If new to the wonders of seitan try this or a similar basic recipe first to get a feel for it. There are many variables affecting the final product, in particular, the quantity and quality of dry ingredients (powdered seaweeds, lentils, onion, nuts etc) that are initially combined with the gluten powder, as well as method of cooking: shallow or deep frying, boiling, steaming, braising, stewing, roasting, barbequing, and even microwaving.
In the following recipe I use a number of wild ingredients that I had to hand at the time of writing all of which could easily be substituted for more readily available bought ingredients if you don’t have them (some alternatives given in brackets).
- 2 cups gluten flour
- 2 tspn wild garlic root powder (garlic powder)
- 1 tspn ground ginger
- 1-1/4 cups concentrated wild mushroom* and seaweed stock – to include Laminaria spp (a sachet of miso soup)

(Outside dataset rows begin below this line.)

- Co5Ga6 (C2/m): LDA density of states within about 0.4 eV of the Fermi energy 0.539 states/eV per atom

1. Ge3Si5 [P1], Al substituting for Ge (site 1 of 3), 1 in 12: PW91 (remark: doubtful: it includes the strain energy of another functional's geometry) substitution energy 0.6 eV
2. MoSeTe [P-6m2], point defect P_Te, substitution level 1/8: PBE+D3(BJ) substitution energy 0.4 eV
3. Sn2GeSeTe2 [P3m1], point defect As_Te (next to 3 Ge and 3 Sn), substitution level 1/8: SevenNet-l3i5 (machine-learned potential) substitution energy 0.5 eV
4. ordered W0.5Mo0.5Te1.25S0.25Se0.5 [Cm], point defect Sb_Te (site 4 of 5), substitution level 1/10: r2SCAN+rVV10 substitution energy 1.3 eV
Computed values

TaGa2O4 (Imma) was studied in DFT (PBEsol), where its enthalpy of formation equals -1.76 eV atom⁻¹.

First-principles data

Ca4PdAg (P4/mcc) was studied in r2SCAN, where its lattice constant a equals 7.317 Å, its unit-cell parameter c equals 6.583 Å, its ρ equals 3.530 g/cm3, its average nearest-neighbor distance ⟨d<sub>NN</sub>⟩ equals 3.094 Å and its minimum interatomic distance equals 3.065 Å.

DFT results

We ran r2SCAN on AlIr$_3$Fe$_4$ (Immm) and found that its bulk modulus K is 222 GPa.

Calculated properties

formula & space group & case & theory & surface formation energy [J/m²] \\
\hline
RbSb2 & C2/m & (110) surface, 4.0 Å film & r2SCAN meta-GGA & 0.31 \\
Ta$_4$W$_5$ & I4/mmm, no. 139 & (101) surface plane, 12.1 Å film & DFT (PBEsol) & 3.64 \\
rock-salt calcium monotelluride(110) surface (#225), film thickness 6.7 Å
functional: HSE
ionization potential: 4.35 eV

Ca2PbF6(10-10) surface (#164), film thickness 7.0 Å
functional: PBE0@PBE
ionization potential: 8.50 eV

sodium tetrachlorobismuthate, two-dimensional (2D) nanosheet
functional: HSE06@PBE
ionization potential: 8.16 eV

ordered Ba0.5Ca0.5Ga2P2(11-20) surface (#164), film thickness 3.9 Å
functional: GGA-PBE
ionization potential: 3.34 eV

In6TeSe3S2, P substituting for S in a sheet, 1 in 6
functional: GGA-PBEsol
remark: doubtful
ionization potential: 5.80 eV

SnBiSbTe4 (C2/m), sheet, 1 layer
functional: HSE06@PBE
remark: doubtful
ionization potential: 5.05 eV

CuPt-ordered GaAs0.5Sb0.5(11-20) surface (#160), film thickness 8.3 Å
functional: GGA-PBEsol
ionization potential: 4.76 eV

Sb2SeTe2 (R3m), sheet, 2 layers
functional: r²SCAN
remark: doubtful
ionization potential: 5.37 eV

In4GaAlN6(010) surface (#8), film thickness 5.1 Å
functional: GGA-PBEsol
ionization potential: 4.92 eV

BN (P-6m2), sheet, 3 layers
functional: DFT-LDA
ionization potential: 6.04 eV

ordered CuIn0.5Ga0.5O2(10-10) surface (#164), film thickness 13.6 Å
functional: rSCAN
ionization potential: 5.11 eV

rhombohedral moly disulfide, two-dimensional (2D) nanosheet, number of layers: 2
functional: HSE06@PBE
remark: doubtful
ionization potential: 5.54 eV
experimental value: MoS2 (2H monolayer, P63/mmc): ionisation energy = 6.02 eV (monolayer, UPS)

- 3 tbps liquid aminos or light soy sauce
Broth (after cooking can be frozen for reuse later)
- 4 cups water
- 1/4 cup tamari or soy sauce
- 1 long kelp frond
- 3-4 slices ginger
Because I dig (in every sense) a lot of wild garlic between August and January, I’ve found the dried roots are a superb ingredient, making use of a plant part that others often discard.

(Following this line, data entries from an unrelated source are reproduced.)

Simulation summary

r²SCAN+rVV10 run on C15H12Br2O in Cc finished: K/G = 2.85, longitudinal wave velocity = 3.02 km/s, transverse acoustic velocity = 1.47 km/s, average acoustic velocity = 1.66 km/s, Debye temperature = 221 K, minimum phonon thermal conductivity = 0.67 W/(m·K)
r2SCAN meta-GGA run on ZnCrSnS4 in Imma (remark: metallic, and in good metals electrons carry most of the heat) finished: K/G = 2.36, longitudinal wave velocity = 5.25 km/s, transverse acoustic velocity = 2.73 km/s, average acoustic velocity = 3.06 km/s, Debye temperature = 335 K, minimum phonon thermal conductivity = 0.81 W/(m·K)
r2SCAN meta-GGA run on Be2SeS in P-4m2 finished: K/G = 1.40, longitudinal wave velocity = 7.12 km/s, transverse acoustic velocity = 4.31 km/s, average acoustic velocity = 4.76 km/s, Debye temperature = 565 K, minimum phonon thermal conductivity = 1.4 W/(m·K)
r2SCAN meta-GGA run on Pd3Ge in Cmcm (remark: metallic, and in good metals electrons carry most of the heat) finished: K/G = 4.05, longitudinal wave velocity = 4.45 km/s, transverse acoustic velocity = 1.92 km/s, average acoustic velocity = 2.17 km/s, Debye temperature = 262 K, minimum phonon thermal conductivity = 0.76 W/(m·K)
| Formula | Symmetry | System | Method | Result |
|---|---|---|---|---|
| AlB2P3 | P3m1 | on the lattice of AlB2As3 | r2SCAN meta-GGA | mean NN distance 2.109 angstrom; average distance from the P site to the atoms in its nearest-neighbour shell 2.187 angstrom |
| AlPO4 | Cmmm | on the lattice of AlAsO4 | r2SCAN meta-GGA | mean NN distance 1.783 angstrom; mean P-site bond distance (CN = 6) 1.783 angstrom |
| tetragonal Ru3Pt2Ni | #123 | under biaxial strain of +1.5% in the (100) plane, other dimensions fixed | r2SCAN meta-GGA | mean NN distance 2.627 angstrom; smallest first-neighbour distance of platinum 2.686 angstrom; maximum first-shell Pt–neighbour separation r_max 2.785 angstrom |
| tetragonal PtAu2Zn3 | #123 | keeping the NiAu2Zn3 lattice | r2SCAN meta-GGA | mean NN distance 2.636 angstrom; mean Pt-site bond distance (CN = 8) 2.598 angstrom |
| trigonal SrZn2As2 | #164 | keeping the SrZn2P2 lattice | GGA-PBEsol | mean NN distance 2.561 angstrom; mean As-site bond distance (CN = 4) 2.474 angstrom |
| hexagonal W3Ta2C5 | #187 | keeping the W3Mo2C5 lattice | r2SCAN meta-GGA | mean NN distance 2.179 angstrom; mean Ta-site bond distance (CN = 6) 2.236 angstrom |
| tetragonal AlBAs2 | #115 | under biaxial strain of +1.5% in the (001) plane, other dimensions fixed | HSE06 hybrid DFT | mean NN distance 2.264 angstrom; smallest first-neighbour distance of boron 2.179 angstrom; maximum first-shell B–neighbour separation r_max 2.180 angstrom |
| monoclinic ordered In0.75Ga0.25Te0.5Se0.25S0.25 | #8 | +2.25% [001]/[010] shear strain | r2SCAN+D3(BJ) | mean NN distance 2.592 angstrom; smallest first-neighbour distance of tellurium 2.664 angstrom; maximum first-shell Te–neighbour separation r_max 2.836 angstrom |
| rhombohedral Al3B2P4Sb | #160 | keeping the Al3B2As4Sb lattice | r2SCAN meta-GGA | mean NN distance 2.246 angstrom; average distance from the P site to the atoms in its nearest-neighbour shell 2.297 angstrom |
| monoclinic Cu2CdSnSSe3 | #8 | uniaxial [010] strain of +3%, laterally clamped | r2SCAN meta-GGA | mean NN distance 2.422 angstrom; smallest first-neighbour distance of copper 2.304 angstrom; maximum first-shell Cu–neighbour separation r_max 2.499 angstrom |
| VO2 | Pnnm | on the lattice of MnO2 | GGA-PBEsol | mean NN distance 1.854 angstrom; mean V-site bond distance (CN = 6) 1.876 angstrom |
| trigonal KMgAsCl6 | #149 | keeping the KMgSbCl6 lattice | r2SCAN meta-GGA | mean NN distance 2.613 angstrom; mean As-site bond distance (CN = 6) 2.535 angstrom |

HSE06 run on Sr2AuO2I (#166) finished: calculated energy gap = 3.63 eV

- In a bowl mix this together with the ginger and gluten.
- When thoroughly mixed in vigorously blend in the liquid with a spoon or fork to form a stiff dough.

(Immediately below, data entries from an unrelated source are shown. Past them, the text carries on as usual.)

First-principles data

Compound & Symmetry & System & Method & Remark & Result & lab value \\
\hline
Ag3 As1 Se4 & #215 & Si replacing As, 1-in-4 replacement & r2SCAN & - & electronic density of states near the Fermi level (within about 0.4 eV) 0.419 states/eV per atom & - \\
Ge1 O8 Sn3 & #47 & neutral Sn vacancy defect (site 1 of 3), 24-atom supercell & PBEsol & - & total magnetic moment per cell 4 μ_B; max. atomic spin moment ms 0.478 μ_B & - \\
Hf2C & Fd-3m & (110) surface, 8.1 Å film & BLYP & doubtful: it includes the strain energy of another functional's geometry & surface energy σ 2.49 J m-2 & - \\
Ta2SnO6 & C2/m & (110) surface, 3.5 Å film & r2SCAN & doubtful: the cell's symmetry or starting geometry may have kept it from a lower structure & IP 6.63 eV & - \\
K1 Li1 Mg1 O2 & #12 & - & PBEsol & - & Debye temperature derived from elastic moduli 479.1 K & - \\
MnGa2O4 & C2/m & - & HSE06 & not the ground state & max. atomic spin moment ms 4.434 μ_B & MnGa2O4 (spinel, Fd-3m): ordered moment 3.6 μB (for Mn, Mn2+ on tetrahedral A sites, neutron diffraction) \\
Ga2 Se1 Te1 & #156 & 2D sheet, 2-layer & PBE0@PBE & - & theoretical band-gap energy 2.33 eV & GaTe0.5Se0.5 (alloy, monoclinic, C2/m): band gap 1.8 eV (nanostructure, photoluminescence) \\
Cs2YbCl4 & I4/mmm & (100) surface, 10.6 Å film & HISS & - & conduction band minimum below the vacuum level 1.03 eV & - \\
Ga1 O1 P1 S3 & #1 & - & HSE06 & - & a 5.316 Å; lattice constant b 5.639 Å; c 5.729 Å & - \\
cubic Laves phase PuPt2 & - & - & LDA & - & electronic density of states near the Fermi level (within about 0.4 eV) 2.242 states/eV per atom; degree of spin polarisation around EF 80.16 %; max. atomic spin moment ms 4.925 μ_B & - \\
Al2 Ga3 P4 Sb1 & #8 & - & PET-MAD-S 1.6 (machine-learned potential) & - & enthalpy of formation -0.50 eV atom⁻¹ & - \\
InAl2BAs4 & R3m & (11-20) surface, 9.8 Å film & LDA & doubtful: it includes the strain energy of another functional's geometry & surface energy σ 0.57 J m-2 & - \\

HSE06 hybrid DFT run on Hf2Li4Se5S (Pm) finished: calculated electronic band gap = 1.66 eV
rMS-RPBEl run on PdIrLa (Imma), +4.5% biaxial strain in the (001) plane, other dimensions held finished: calculated electronic band gap = 0.00 eV
TASK run on FeCuCaGe2 (I-4m2) (remark: not the ground state) finished: calculated electronic band gap = 0.00 eV
HSE06 hybrid DFT run on MoRh3Al2 (P4/mmm), +0.75% uniaxial strain along [001] finished: calculated electronic band gap = 0.00 eV
PBEsol+DMFT run on Ru4VSc3 (R-3m) finished: calculated electronic band gap = 0.00 eV
HSE06@PBE run on Zn2SnSiO6 (R3) finished: calculated electronic band gap = 4.03 eV
GGA-PBEsol run on Cd2GeSiAs4 (I-42m), on the lattice of Cd2SnSiAs4 finished: calculated electronic band gap = 0.00 eV
PBEsol+DMFT run on CuRhSnSe4 (Imma) finished: calculated electronic band gap = 0.34 eV
r2SCAN+rVV10 run on C14H8Se2 (P2_1/c), +2% biaxial strain in the (100) plane, other dimensions held finished: calculated electronic band gap = 2.57 eV
GW (G0W0 from r2SCAN) run on HgMnF2 (C2/m), +2% biaxial strain in the (001) plane finished: calculated electronic band gap = 1.66 eV
r2SCAN meta-GGA run on Hf3GeO (Cmcm), +2.4% uniaxial strain along [100], other dimensions held finished: calculated electronic band gap = 0.00 eV
GGA-PBEsol run on SrO2 (I4/mmm), +2% uniaxial strain along [100], other dimensions held finished: calculated electronic band gap = 2.69 eV
HSE06+D3 run on AuCl3 (P2_1/c), -0.5% biaxial strain in the (001) plane finished: calculated electronic band gap = 2.58 eV
DFT-LDA run on Pd2CoMn3 (P4/mmm) finished: calculated electronic band gap = 0.00 eV
HSE12 run on AlCu3CdMg (P6_3mc) finished: calculated electronic band gap = 0.00 eV
r2SCAN meta-GGA run on TiFe4Si3 (P4/mmm), +2% biaxial strain in the (001) plane, other dimensions held (remark: doubtful: the gap is so narrow that the bands may be crossed or inverted) finished: calculated electronic band gap = 0.05 eV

- Knead for 5 mins, rest for five mins then knead again as before.
- Set aside for 15 mins then cut gluten into 6 to 8 pieces and stretch into thin cutlets.
- Simmer in flavoured broth for 45 minutes.
*Last year I made the most delicious mushroom essence I’ve ever made by concentrating the liquid after boiling up 1lb parasol mushrooms, 1lb of blushing wood mushrooms, a large Boletus edulis and a handful of horn of plenty.
- Combine all ingredients in a large saucepan.
- Bring broth to a boil.
- Add cutlets one at a time.
- Reduce heat to barely simmer and cook covered for 45 mins.
- Cooked this way it can be served as meat or, as I prefer, chopped smaller and shallow fried before adding to a stir-fry.
When the seitan is mixed to form a dough, forming it into a sausage shape and wrapping it tightly in clingfilm before simmering or microwaving (with caution in the later case as even slight overcooking can dry it out leaving it too rubbery) will produce a very firm texture if that is required. Made without additional flavouring it can then be smoked or marinated to incorporate new flavours.
I like to shape it this way when combining it with various powdered seaweeds. Once cooked, it looks a bit like blood pudding. I slice into discs, and then match stick-sized pieces that I add to seaweed consommé to up its nutritional profile.